Parking ordinance deserves a ticket

By Rebecca Carr | May 09, 2010

Mukilteo city staff headed down the wrong road when it recommended allocating up to 23 parking spots along 1st Street to commuters, essentially wiping out most of the available parking for tenants of the art building on 2nd Street, and those businesses' employees and patrons.

We understand the need to accommodate the commuters. In fact, we've advocated for them more than once in this space.

But at the expense of Mukilteo business owners and their tenants? Wrong move.

The property owner purchased the building with the understanding the commuter parking revenue would be in place. Clearly that factored at least into the price, if not the decision to buy. The tenants leased their business spaces with the same understanding.

Business owners who don't do their homework or are unwilling to provide for their employees and customers don't garner much sympathy from us.

But these people are caught in the middle of a series of events, all out of their control, that negatively impacted the parking situation on the waterfront.

In the past five years, the Sounder train platform opened in Mukilteo, just across the street from that building; Lighthouse Park's first stage of renovations were completed, bringing outsiders in droves; the farmer's market moved down the hill to the park; the diving community's presence has grown 10-fold, the commuter parking at Rosehill was eliminated and the city and citizens' groups are actively planning more events to bring visitors to the waterfront.

Changing the art building's parking arrangement at this stage wouldn't be moving the goal posts - it's more like replacing the field with a basketball court.

And forcing the arts building owner to displace commuters from his property to accommodate his tenants simply moves the problem; it doesn't create additional spots.

We're happy to see the many changes and improvements happening in town, both on the waterfront and at the new community center, although perhaps more foresight to the impact on parking would have made life a lot easier for those impacted.

We support the commuters' needs for local parking, just not at the expense of our own citizens and businesses.

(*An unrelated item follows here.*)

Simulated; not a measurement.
{"step": "Cu(hfac)2* → Cu(hfac)* + hfac*", "covered_by": "hfac*, 1 in the cell, or 0.5 a nm²", "abbreviations": {"hfac": "hexafluoroacetylacetonate, C5HO2F6"}, "face": "θ-CuAl₂(001)", "about": "Part of a network of reactions for the thermal atomic layer deposition of CuAl2 on itself. The slab was cut from the crystal at rev-vdW-DF2's lattice (a = 6.044, c = 4.870 Å), and is 7.1 Å thick, with its lowest 55% of atoms held and Al outermost. In rev-vdW-DF2 it had the lowest surface energy of 29 endings of 9 low-index faces that aren't polar, each in its smallest cell, at chemical potentials midway between those of the film's equilibria with its two neighbouring solids. In rev-vdW-DF2's tests of this slab with Cl, CO and an adatom, a finer k-mesh than the energies' moved an energy of adsorption by up to 0.07 eV (5.8%), a wider cell (where the site was the same) by 0.02 eV (1.8%), and more held layers by 0.10 eV (8.0%), where the percentages are of those energies' mean size. The film is taken to be this form of the crystal, though it may grow in another, or be amorphous.", "method": "Plane-wave PAW DFT in our DFT code. rev-vdW-DF2 made the structures and vibrations, from starts that learned potentials proposed, and r²SCAN+rVV10, optB88-vdW and RPBE are single points on those structures. optB88-vdW is close kin to rev-vdW-DF2, so their agreement shows little. RPBE has no dispersion, so it binds large fragments too weakly, to the slab and to each other. A star marks what is adsorbed. Energies are electronic, with no zero-point energy unless they say so. PET-MAD ran with D3 dispersion. The slab is Al80Cu30, with its lowest 60 atoms held, in a cell of 1.83 nm² by 25 Å, with a dipole correction. Its k-mesh is 2×2 shifted for structures and 3×3 for energies, which are extrapolated from a Gaussian smearing of 0.2 eV. Each energy had a search for lower electronic states. rev-vdW-DF2's also tested for a magnet, and the other methods have spin only where it found one. In a bond or a structure the slab's atoms are marked (s) and the layer's (l), and z is from the slab's highest atom under the layer alone. Atoms count as bonded within 1.22 times the sum of their covalent radii plus 0.1 Å, and hollows of different stacking aren't told apart. The layer's copies are spectators, and whatever the equation names is added to them. Every structure has that same count, which stay whole on the slab but are arranged anew, and its energy is taken against the layer alone, as its own search arranged it, which needn't be the lowest way. What is added can squeeze the spectators into the rest of a small cell, which can cost more than on a wide face at this coverage. Only a metal atom that is added, bare or in a complex, may bond to spectators, and not if one of its ligands is their like. Any other bond to one counts as another species, and so as another step. Whether such a layer would form, or last at a process's temperature, isn't tested here. Each reactant and product is at its lowest found, in a cell of its own with the whole layer. A lower form of Cu(hfac)2* may lie behind a barrier.", "the_layer_alone_in_rev-vdW-DF2": {"copies_by_their_bonds": {"C to 1 Al (×2); C to 2 Al; O to 2 Al (×2)": 1}, "it_rebuilds_the_face": "It moves atoms of the slab by up to about 0.9 Å."}, "search": "The learned potential PET-MAD began 32 scans, tried tops in 64 further arrangements of the spectators, and refined the lowest. DFT tried 4 of its lowest paths, and a lower one may exist. Moves between sites, of the spectators too, are taken to be faster than the step.", "known_errors": ["Against 15 barriers of small molecules on Ru, Rh, Ir and NiAl, derived from measurements (three are those of functionals that match molecular beams, one of them RPBE), the mean absolute error was 0.41 eV (46% of the mean size) in rev-vdW-DF2, 0.50 (55%) in r²SCAN+rVV10, 0.35 (39%) in optB88-vdW and 0.16 (18%) in RPBE. On average rev-vdW-DF2 put the 7 from the gas 0.56 eV (77%) too low, the 5 splittings on the surface 0.29 eV (31%) too low and the 3 recombinations 0.28 eV (22%) too high. In rev-vdW-DF2, 29 differences between them of over 0.2 eV (0.87 on average) were 58% off, and 86% had the right sign. So rev-vdW-DF2 missed our pass mark (0.2 eV and 25%, with differences under 50% off and 85% right in sign). RPBE met it. Trends between faces are barely tested. No measured case had a halogen, a precursor or a large ligand, or was on Mo or a silicide.", "In all 26 whole reactions that were checked against tabulated enthalpies (of metal halides, carbonyls and RuO₄), all four methods put the way from the gaseous precursor to the film too far uphill, by a mean 1.6 to 1.9 eV a molecule (47% to 57% of the mean size). Their spread doesn't show this error, and how it's shared among the steps is unknown.", "That check is of clean faces. Among spectators only two values were checked, water's binding among O on Ru and CO's barrier to burning among O on Rh (with 0.44 of a layer, against the measured 0.5), and the mean absolute error was 0.18 eV (20% of the mean size) in rev-vdW-DF2, 0.33 (37%) in r²SCAN+rVV10, 0.18 (21%) in optB88-vdW and 0.27 (30%) in RPBE. These are too few for a pass.", "A lower arrangement may exist. For 28 of 280 early fragments on covered faces, a saddle's descent lay over 0.07 eV below the search's state: for two large precursors by about 1 eV, or a third of their binding, and otherwise by up to 0.4 eV.", "Of 161 random states and tops on covered faces, a search twice as long from another seed found one lower by over 0.1 eV for 29 (18%), by 1.12 eV at most, and only a higher one for 25. It found one for 1 of the 2 that had none.", "In 14 random cases with no spin in the narrower cells, VASP's r²SCAN+rVV10 gave the saddles' heights over their two ends within 0.008 eV of this program's on average (1.0% of their mean size), and 0.04 eV at worst."], "outcome": "In DFT a rough band between a minimum of the reactants and one of the products showed no saddle above both, so the top is the highest minimum on it.", "top_above_the_reactants_eV": {"covered": {"rev-vdW-DF2": -0.02, "r²SCAN+rVV10": 0.03, "optB88-vdW": -0.03, "RPBE": -0.17, "range": "0.20 eV, of values near zero (0.06 eV without RPBE)"}, "clean": {"rev-vdW-DF2": 0.36, "r²SCAN+rVV10": 0.54, "optB88-vdW": 0.29, "RPBE": 0.29}}, "top_above_the_free_molecule_eV": {"covered": {"rev-vdW-DF2": -5.84, "r²SCAN+rVV10": -6.36, "optB88-vdW": -6.31, "RPBE": -2.76, "range": "3.60 eV, 68% of their mean size (0.52 eV without RPBE)", "signs": "agree"}, "clean": {"rev-vdW-DF2": -5.8, "r²SCAN+rVV10": -5.96, "optB88-vdW": -6.31, "RPBE": -2.99}}, "rise_of_the_top_from_the_clean_face_eV": {"rev-vdW-DF2": -0.04, "r²SCAN+rVV10": -0.4, "optB88-vdW": -0.01, "RPBE": 0.23, "range": "0.63 eV, 371% of their mean size (0.39 eV without RPBE)", "signs": "differ"}, "entrance": "PET-MAD pressed the molecule through the layer onto the slab and lifted it off in several ways, and DFT relaxed only the highest point of the lowest, with the height of its centre held. It lay 4.1 Å from the slab, and at -0.28 eV against the free molecule in rev-vdW-DF2. So no clear barrier over the gas was seen, but the potential may hide one further in.", "rates": {"about": "By transition-state theory, at kT/h over the highest in free energy of the top and the two sides, with no tunnelling, diffusion or count of equivalent paths. Where two fragments meet, a constant is per site, and is to be multiplied by both coverages. The adsorbate's atoms vibrate harmonically on a rigid slab, with imaginary modes and those under 50 cm⁻¹ raised to that, which understates the entropy of what is loosely bound. They leave out the layer's own vibrations and the entropy of its arrangements. The products apart have no energy here, so no rise to them is counted.", "°C": [200, 300, 400], "forward": {"rev-vdW-DF2_zero_point_change_to_the_top_eV": 0.0, "rev-vdW-DF2_prefactor_over_the_top_at_300_°C_per_s": "1.2e+13", "log10_rate_constant_per_s": {"rev-vdW-DF2": [13.0, 13.1, 13.1], "r²SCAN+rVV10": [12.7, 12.9, 13.0], "optB88-vdW": [13.0, 13.1, 13.1], "RPBE": [13.0, 13.1, 13.1], "range": [0.3, 0.2, 0.1], "range_without_RPBE": [0.3, 0.2, 0.1]}}, "from_the_gas": {"about": "Of an ideal gas that is trapped at every collision, and then either leaves or takes this step, on 15 sites a nm². It assumes a free way to where the path begins, which may be a ready hole in the layer, so the real chance may be orders of magnitude lower.", "collisions_per_site_and_s_at_10_Pa": [3700.0, 3400.0, 3100.0], "log10_chance_per_collision_if_the_way_in_is_free": {"rev-vdW-DF2": [0.0, 0.0, 0.0], "r²SCAN+rVV10": [0.0, 0.0, 0.0], "optB88-vdW": [0.0, 0.0, 0.0], "RPBE": [0.0, 0.0, 0.0], "range": [0.0, 0.0, 0.0], "range_without_RPBE": [0.0, 0.0, 0.0]}}}, "in_rev-vdW-DF2": {"apart": {"Cu(hfac)2*": "Cu to 4 Al and 1 Cu; O to 1 Al (×3); C to 1 Al (×2); F to 1 Al; O to 2 Al"}, "along_the_path": {"before": {"eV_against_the_top_on_the_structures_mesh": 0.0, "parting_Cu1–O16_Å": 2.36, "bonded": "Cu to 4 Al and 1 Cu; O to 1 Al (×3); C to 1 Al (×2); F to 1 Al; O to 2 Al"}, "top": {"eV_against_the_top_on_the_structures_mesh": 0.0, "parting_Cu1–O16_Å": 2.36, "bonded": "Cu to 4 Al and 1 Cu; O to 1 Al (×3); C to 1 Al (×2); F to 1 Al; O to 2 Al"}, "after": {"eV_against_the_top_on_the_structures_mesh": -0.13, "parting_Cu1–O16_Å": 3.3, "bonded": "Cu to 4 Al and 1 Cu; O to 1 Al (×2); C to 1 Al (×2); F to 1 Al; O to 2 Al (×2)"}}, "at_the_top": {"bonds_to_the_slab_Å": {"Cu1–Cu(s)": [2.39], "Cu1–Al(s)": [2.56, 2.61, 2.66, 2.79], "O2–Al(s)": [1.84], "C6–Al(s)": [2.11], "O7–Al(s)": [1.78], "F10–Al(s)": [2.33], "O16–Al(s)": [1.84], "C20–Al(s)": [2.12], "O21–Al(s)": [1.87, 1.91]}, "own_bonds_Å": {"Cu1–O2": 2.09, "O2–C3": 1.36, "C3–C4": 1.34, "C4–C6": 1.49, "C6–O7": 1.44, "C6–C8": 1.52, "C8–F9": 1.35, "C8–F10": 1.4, "C8–F11": 1.35, "C3–C12": 1.51, "C12–F13": 1.35, "C12–F14": 1.38, "C12–F15": 1.35, "O16–C17": 1.36, "C17–C18": 1.34, "C18–C20": 1.48, "C20–O21": 1.49, "C20–C22": 1.52, "C22–F23": 1.38, "C22–F24": 1.35, "C22–F25": 1.35, "C17–C26": 1.5, "C26–F27": 1.38, "C26–F28": 1.35, "C26–F29": 1.35}, "bader_charge_e": -4.96, "bader_charges_e": {"Cu1": 0.12, "O2": -1.32, "C3": 0.55, "C4": -0.03, "C6": -0.0, "O7": -1.3, "C8": 1.66, "F9": -0.64, "F10": -0.69, "F11": -0.62, "C12": 1.72, "F13": -0.63, "F14": -0.64, "F15": -0.62, "O16": -1.33, "C17": 0.56, "C18": -0.03, "C20": -0.09, "O21": -1.41, "C22": 1.7, "F23": -0.67, "F24": -0.62, "F25": -0.63, "C26": 1.72, "F27": -0.64, "F28": -0.62, "F29": -0.63}, "work_function_eV": {"the_layer_alone": 4.75, "with_it": 4.88}, "wavenumbers_cm-1": "25 33 44 49 53 57 62 66 67 72 74 78 90 102 114 124 138 147 161 163 172 191 198 231 235 252 265 289 298 311 325 337 356 364 365 379 445 461 471 477 482 491 503 505 521 545 565 583 593 612 621 657 661 679 683 724 732 761 784 817 835 838 864 918 923 976 983 1008 1017 1051 1064 1096 1098 1105 1109 1129 1135 1177 1179 1253 1264 1312 1318 1646 1653 3098 3100", "to_the_nearest_spectators_Å": ["F28–F(l) 2.77"], "structure_Å": "Cu1 0.00 0.00 0.65; O2 1.55 -1.28 1.24; C3 2.57 -1.02 2.09; C4 3.30 0.11 2.14; H5 4.12 0.14 2.86; C6 3.13 1.32 1.29; O7 1.78 1.55 0.85; C8 3.55 2.51 2.13; F9 4.87 2.48 2.43; F10 3.34 3.73 1.46; F11 2.87 2.65 3.28; C12 2.85 -2.20 2.99; F13 3.90 -2.00 3.82; F14 3.13 -3.32 2.25; F15 1.77 -2.50 3.75; O16 -2.23 0.53 1.18; C17 -3.08 1.07 2.09; C18 -3.45 2.36 2.12; H19 -4.18 2.68 2.86; C20 -2.92 3.45 1.26; O21 -1.70 3.06 0.50; C22 -2.49 4.56 2.21; F23 -1.73 5.52 1.57; F24 -1.70 4.12 3.23; F25 -3.55 5.17 2.76; C26 -3.70 0.05 3.01; F27 -4.50 -0.82 2.30; F28 -2.76 -0.69 3.62; F29 -4.48 0.61 3.95; Cu(s) -0.21 0.22 -1.72; Al(s) -1.99 1.41 -0.42; Al(s) 1.27 2.01 -0.79; Al(s) -1.46 -1.69 -0.69; Al(s) 1.64 -1.53 -0.59; Al(s) 4.28 0.96 -0.43; Al(s) 3.49 4.45 -0.76; Al(s) -4.24 3.78 -0.37; Al(s) -1.11 4.31 -0.76; F(l) -3.32 -3.32 2.96"}}, "notes": ["Where a top lies below the reactants or the products, the barrier is only the rise to the higher of those."], "doubts": ["Some of these results are doubtful; see the notes after them."], "notes_on_the_results": {"doubts": ["In rev-vdW-DF2 1 of 3 starts of Cu(hfac)2* didn't stay as they were. The lowest of those became Cu(hfac)* + hfac*, 0.17 eV below the given state, which may be short-lived.", "On PET-MAD 6 of 56 starts of Cu(hfac)2* broke up, so it may split where it reaches the slab, as most of those starts put it in a ready hole in the layer. Its state is only the lowest that stayed whole.", "On PET-MAD 41 of 112 starts of Cu(hfac)2* on the clean face broke up, so it may split as it lands. Its state is only the lowest that stayed whole.", "The top, with the layer, moves an atom of the slab by about 0.94 Å, so it doesn't simply lie on the face as that was cut.", "Another path has a saddle in rev-vdW-DF2, at +0.32 eV from this top."]}, "run_times": ["a search for a fragment's layers with the learned potential PET-MAD (208 atoms): 3,384 s on 16 vCPUs (AMD EPYC).", "anneals by molecular dynamics, and relaxations with a learned potential, and not DFT (124 atoms): 115 s on one shared H100.", "relaxations with a learned potential, and not DFT (124 atoms): 2 s on one shared H100.", "rev-vdW-DF2 relaxation of a slab in our DFT code, 6 runs (124 atoms): 110 to 253 s each on 16 vCPUs (AMD EPYC).", "rev-vdW-DF2 single point on a slab in our DFT code, with a search for lower electronic states, 3 runs (124 to 153 atoms): 48 to 498 s each on 16 vCPUs (AMD EPYC).", "a search for a fragment's poses with the learned potential PET-MAD (139 atoms): 3,090 s on 16 vCPUs (AMD EPYC).", "a search for a step's saddles with the learned potential PET-MAD, 2 runs (139 to 153 atoms): 2,222 to 2,546 s each on 16 vCPUs (AMD EPYC).", "a search for a fragment's poses among spectators with the learned potential PET-MAD (153 atoms): 1,501 s on 16 vCPUs (AMD EPYC).", "rev-vdW-DF2 search for a saddle and its ends in our DFT code, with the learned potential PET-MAD choosing the steps (153 atoms): 2,931 s on 16 vCPUs (AMD EPYC).", "r²SCAN+rVV10 single point on a slab in our DFT code, with a search for lower electronic states, 2 runs (124 to 153 atoms): 200 to 550 s each on 16 vCPUs (AMD EPYC, Intel Xeon).", "optB88-vdW single point on a slab in our DFT code, with a search for lower electronic states, 2 runs (124 to 153 atoms): 74 to 167 s each on 16 vCPUs (AMD EPYC, Intel Xeon).", "RPBE single point on a slab in our DFT code, with a search for lower electronic states, 2 runs (124 to 153 atoms): 61 to 87 s each on 16 vCPUs (AMD EPYC).", "rev-vdW-DF2 force constants of an adsorbate by finite differences in our DFT code, 5 runs (153 atoms): 811 to 1,636 s each on 16 vCPUs (AMD EPYC, Intel Xeon)."]}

While no solution will make everyone happy, there are several options not yet pursued that could certainly please many, including the commuters.

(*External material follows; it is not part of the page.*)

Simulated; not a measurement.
{"material": "amorphous B₀.₇Sr₀.₃O₁.₃₅ on GaN", "family": "amorphous insulators on GaN and silicon carbide", "design": {"channel": "GaN", "host": "B", "guest": "Sr", "share": 0.3, "nitrogen": 0}, "what": "one periodic stack of amorphous B₀.₇Sr₀.₃O₁.₃₅ and GaN(0001), with two interfaces", "formula": "Ga120Sr16B38H18N120O82", "method": "Quenched from the melt with the learned potential PET-MAD, and partly relaxed in r²SCAN with the channel's inner planes held. The barriers use this stack's line-up, HSE06 edges for the channel, and dielectric-dependent PBE0 edges for the vibrating glass. The channel is two mirrored halves, whose backs are capped with hydrogen and face each other across a gap.", "check_against_measurements": {"summary": "Barriers for holes were compared with 18 photoemission values from three groups, mostly of simple oxides on GaN. A change of insulator within one group's values was 0.63 eV off, against 1.03 eV for predicting no change, but among the metal oxides alone it was hardly better than predicting no change. Barriers for electrons failed the same check (1.6 eV off, no better than no change), and oxynitrides, the interface's own dipole and the other properties are unchecked.", "properties": {"barrier for holes": {"bar": "missed, with an error in a change of 0.63 eV, where 0.5 was allowed and predicting no change gives 1.03", "least_change_taken_as_resolved": "0.65 eV"}}, "failed": {"barrier for electrons": "an error in a change of 1.63 eV, against a bar of 0.50 and 1.60 for predicting no change"}}, "known_limit": "Against 12 measured cases on GaN and SiC, ten of this method's conduction edges were within about 0.8 eV, as often high as low. MgO's was about 3 eV too low, and that of an oxide of Al and Ti 1.5 eV too high. So a change in the barrier for electrons between insulators was no better than predicting none.", "caveats": ["By our own rule, a cell is partly crystallised if its cations' strongest Bragg peak is over half a perfect crystal's. Glassy ones have 0.15 to 0.4 of it, and some lie between.", "The hybrid's gaps of these glasses can miss those of real films by about 2 eV either way. Silica's is 9.9 eV against a measured 8.9 (Afanas'ev and Stesmans, 2000), and MgO's barriers on GaN are 2.3 eV for holes and 0.1 for electrons, against a measured 1.2 and 2.8 (Supardan and colleagues, 2019)."], "quench_ps": 14.1, "partly_crystallised": false, "strongest_bragg_peak_of_the_cations": 0.171, "barriers_ev": {"electrons": 3.462, "holes": 1.313}, "r2scan_gap_at_one_k_point_ev": 1.474, "largest_force_left_ev_angstrom": 0.514, "structure_from_learned_potential": {"lattice_angstrom": [[9.567, 5.524, 0.0], [-9.567, 5.524, 0.0], [0.0, 0.0, 49.692]], "sites_fractional": [["Ga", 0.9994, 0.5041, 0.564], ["Ga", 0.1655, 0.8298, 0.5655], ["Ga", 0.9953, 0.9982, 0.5646], ["Ga", 0.1585, 0.3331, 0.5651], ["Ga", 0.3365, 0.6691, 0.5648], ["Ga", 0.3315, 0.1689, 0.5665], ["Ga", 0.4899, 0.49, 0.566], ["Ga", 0.6589, 0.8327, 0.5656], ["Ga", 0.5004, 0.0066, 0.564], ["Ga", 0.664, 0.3284, 0.5646], ["Ga", 0.8288, 0.6643, 0.5579], ["Ga", 0.8347, 0.1686, 0.5639], ["N", 0.1694, 0.6675, 0.5516], ["N", 0.3272, 0.0003, 0.5529], ["N", 0.1623, 0.1653, 0.5529], ["N", 0.3294, 0.4982, 0.5521], ["N", 0.498, 0.8382, 0.5514], ["N", 0.4986, 0.3303, 0.5518], ["N", 0.659, 0.6621, 0.5531], ["N", 0.8284, 0.9951, 0.5522], ["N", 0.669, 0.1674, 0.5505], ["N", 0.8283, 0.4974, 0.5514], ["N", 0.9983, 0.8314, 0.5519], ["N", 0.9972, 0.3383, 0.5507], ["Ga", 0.1677, 0.6668, 0.5125], ["Ga", 0.3327, 0.0006, 0.513], ["Ga", 0.1669, 0.1671, 0.513], ["Ga", 0.3323, 0.4996, 0.5128], ["Ga", 0.4994, 0.8342, 0.5124], ["Ga", 0.4997, 0.3327, 0.5127], ["Ga", 0.6634, 0.6659, 0.5122], ["Ga", 0.8324, 0.9994, 0.5127], ["Ga", 0.6673, 0.1666, 0.512], ["Ga", 0.8326, 0.4975, 0.5115], ["Ga", 0.0019, 0.8348, 0.5118], ["Ga", 0.9999, 0.3339, 0.5121], ["N", 0.0, 0.5, 0.4995], ["N", 0.1667, 0.8333, 0.4995], ["N", 0.0, 0.0, 0.4995], ["N", 0.1667, 0.3333, 0.4995], ["N", 0.3333, 0.6667, 0.4995], ["N", 0.3333, 0.1667, 0.4995], ["N", 0.5, 0.5, 0.4995], ["N", 0.6667, 0.8333, 0.4995], ["N", 0.5, 0.0, 0.4995], ["N", 0.6667, 0.3333, 0.4995], ["N", 0.8333, 0.6667, 0.4995], ["N", 0.8333, 0.1667, 0.4995], ["Ga", 0.0, 0.5, 0.4601], ["Ga", 0.1667, 0.8333, 0.4601], ["Ga", 0.0, 0.0, 0.4601], ["Ga", 0.1667, 0.3333, 0.4601], ["Ga", 0.3333, 0.6667, 0.4601], ["Ga", 0.3333, 0.1667, 0.4601], ["Ga", 0.5, 0.5, 0.4601], ["Ga", 0.6667, 0.8333, 0.4601], ["Ga", 0.5, 0.0, 0.4601], ["Ga", 0.6667, 0.3333, 0.4601], ["Ga", 0.8333, 0.6667, 0.4601], ["Ga", 0.8333, 0.1667, 0.4601], ["N", 0.1667, 0.6667, 0.4472], ["N", 0.3333, 1.0, 0.4472], ["N", 0.1667, 0.1667, 0.4472], ["N", 0.3333, 0.5, 0.4472],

Some councilmembers oppose temporarily using Rosehill, partly out of concern that people will get attached to parking there and continue to do so after the new community center opens.

We're not convinced that will be a problem. While everyone needs, and many want, daily exercise, we're pretty sure that hike up the hill in the morning will be an easy habit to break once the waterfront issue is finally resolved.

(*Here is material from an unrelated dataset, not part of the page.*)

["Si", 0.3333, 0.3333, 0.1124], ["Si", 0.5, 0.6667, 0.1124], ["Si", 0.5, 0.1667, 0.1124], ["Si", 0.6667, 0.5, 0.1124], ["Si", 0.8333, 0.8333, 0.1124], ["Si", 0.6667, 1.0, 0.1124], ["Si", 0.8333, 0.3333, 0.1124], ["Si", 0.0, 0.6667, 0.1124], ["Si", 0.0, 0.1667, 0.1124], ["C", 0.1667, 0.6667, 0.1265], ["C", 0.3333, 0.0, 0.1265], ["C", 0.1667, 0.1667, 0.1265], ["C", 0.3333, 0.5, 0.1265], ["C", 0.5, 0.8333, 0.1265], ["C", 0.5, 0.3333, 0.1265], ["C", 0.6667, 0.6667, 0.1265], ["C", 0.8333, 0.0, 0.1265], ["C", 0.6667, 0.1667, 0.1265], ["C", 0.8333, 0.5, 0.1265], ["C", 0.0, 0.8333, 0.1265], ["C", 0.0, 0.3333, 0.1265], ["Si", 0.1667, 0.6667, 0.1686], ["Si", 0.3333, 0.0, 0.1686], ["Si", 0.1667, 0.1667, 0.1686], ["Si", 0.3333, 0.5, 0.1686], ["Si", 0.5, 0.8333, 0.1686], ["Si", 0.5, 0.3333, 0.1686], ["Si", 0.6667, 0.6667, 0.1686], ["Si", 0.8333, 0.0, 0.1686], ["Si", 0.6667, 0.1667, 0.1686], ["Si", 0.8333, 0.5, 0.1686], ["Si", 0.0, 0.8333, 0.1686], ["Si", 0.0, 0.3333, 0.1686], ["C", 1.0, 0.5, 0.1825], ["C", 0.1667, 0.8333, 0.1825], ["C", 0.0, 0.0, 0.1825], ["C", 0.1667, 0.3333, 0.1825], ["C", 0.3333, 0.6667, 0.1825], ["C", 0.3333, 0.1667, 0.1825], ["C", 0.5, 0.5, 0.1825], ["C", 0.6667, 0.8333, 0.1825], ["C", 0.5, 1.0, 0.1825], ["C", 0.6667, 0.3333, 0.1825], ["C", 0.8333, 0.6667, 0.1825], ["C", 0.8333, 0.1667, 0.1825], ["Si", 1.0, 0.5, 0.2248], ["Si", 0.1667, 0.8333, 0.2248], ["Si", 0.0, 0.0, 0.2248], ["Si", 0.1667, 0.3333, 0.2248], ["Si", 0.3333, 0.6667, 0.2248], ["Si", 0.3333, 0.1667, 0.2248], ["Si", 0.5, 0.5, 0.2248], ["Si", 0.6667, 0.8333, 0.2248], ["Si", 0.5, 1.0, 0.2248], ["Si", 0.6667, 0.3333, 0.2248], ["Si", 0.8333, 0.6667, 0.2248], ["Si", 0.8333, 0.1667, 0.2248], ["C", 0.1667, 0.6667, 0.2389], ["C", 0.3333, 0.0, 0.2389], ["C", 0.1667, 0.1667, 0.2389], ["C", 0.3333, 0.5, 0.2389], ["C", 0.5, 0.8333, 0.2389], ["C", 0.5, 0.3333, 0.2389], ["C", 0.6667, 0.6667, 0.2389], ["C", 0.8333, 0.0, 0.2389], ["C", 0.6667, 0.1667, 0.2389], ["C", 0.8333, 0.5, 0.2389], ["C", 0.0, 0.8333, 0.2389], ["C", 0.0, 0.3333, 0.2389], ["H", 0.1667, 0.6667, 0.2628], ["H", 0.3333, 0.0, 0.2628], ["H", 0.1667, 0.1667, 0.2628], ["H", 0.3333, 0.5, 0.2628], ["H", 0.5, 0.8333, 0.2628], ["H", 0.5, 0.3333, 0.2628], ["H", 0.6667, 0.6667, 0.2628], ["H", 0.8333, 0.0, 0.2628], ["H", 0.6667, 0.1667, 0.2628], ["H", 0.8333, 0.5, 0.2628], ["H", 0.0, 0.8333, 0.2628], ["H", 0.0, 0.3333, 0.2628], ["Al", 0.8359, 0.8251, 0.6702], ["O", 0.0295, 0.9274, 0.9046], ["Al", 0.3181, 0.4766, 0.8397], ["O", 0.4419, 0.6464, 0.8583], ["O", 0.2785, 0.5783, 0.8125], ["O", 0.8942, 0.4928, 0.7015], ["Al", 0.5208, 0.9226, 0.7624], ["Al", 0.6004, 0.0885, 0.8283], ["O", 0.6031, 0.0701, 0.7886], ["O", 0.4811, 0.9865, 0.9625], ["O", 0.814, 0.1415, 0.9649], ["O", 0.1599, 0.1328, 0.7032], ["O", 0.152, 0.3643, 0.859], ["O", 0.6809, 0.9328, 0.9016], ["O", 0.9735, 0.8042, 0.842], ["Al", 0.7877, 0.1172, 0.8892], ["O", 0.6812, 0.5261, 0.8525], ["O", 0.0978, 0.1641, 0.8073], ["Al", 0.3526, 0.828, 0.6704], ["O", 0.1746, 0.0701, 0.8582], ["O", 0.6672, 0.1435, 0.9198], ["Al", 0.2409, 0.1579, 0.8232], ["O", 0.3326, 0.9916, 0.6944], ["O", 0.3435, 0.6696, 0.6477], ["O", 0.5795, 0.3465, 0.9024], ["O", 0.9247, 0.0855, 0.8667], ["O", 0.9127, 0.5439, 0.8191], ["Al", 0.6534, 0.0189, 0.6788], ["Ga", 0.2703, 0.8312, 0.7249], ["Al", 0.8309, 0.2847, 0.943], ["O", 0.3817, 0.3524, 0.8317], ["Al", 0.6005, 0.7633, 0.8822], ["O", 0.894, 0.4821, 0.8803], ["O", 0.6539, 0.345, 0.6479], ["Ga", 0.1757, 0.1804, 0.9511], ["Al", 0.8243, 0.0103, 0.7331], ["O", 0.7957, 0.6536, 0.9123],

And when it's time to move them out, simply enforce the parking laws in place. It won't take many tickets - or bus trips to the towing yard - to reinforce the new system when it's finally ready.

There is also the option of Olympic View Middle School and Mukilteo Elementary, both about a mile up SR-525.  Surely the school district could use several thousand dollars per month of additional revenue in the summer when those lots are mostly empty.

As many noted, no short-term solution is going to please everybody. But virtually displacing business owners who had no part in any of the decisions that have converged to make the parking mess is the worst possible answer.

We commend the city for its ongoing efforts to meet the needs of as many as possible, and we urge staff and electeds to continue aggressively pursuing the tank farm property and the potential hybrid park and ride/commuter lot in Harbour Pointe in the long term, as well as coming up with short-term answers that don't negatively impact those involved.

Let's keep our focus on solutions that don't create additional problems in exchange for the ones they solve.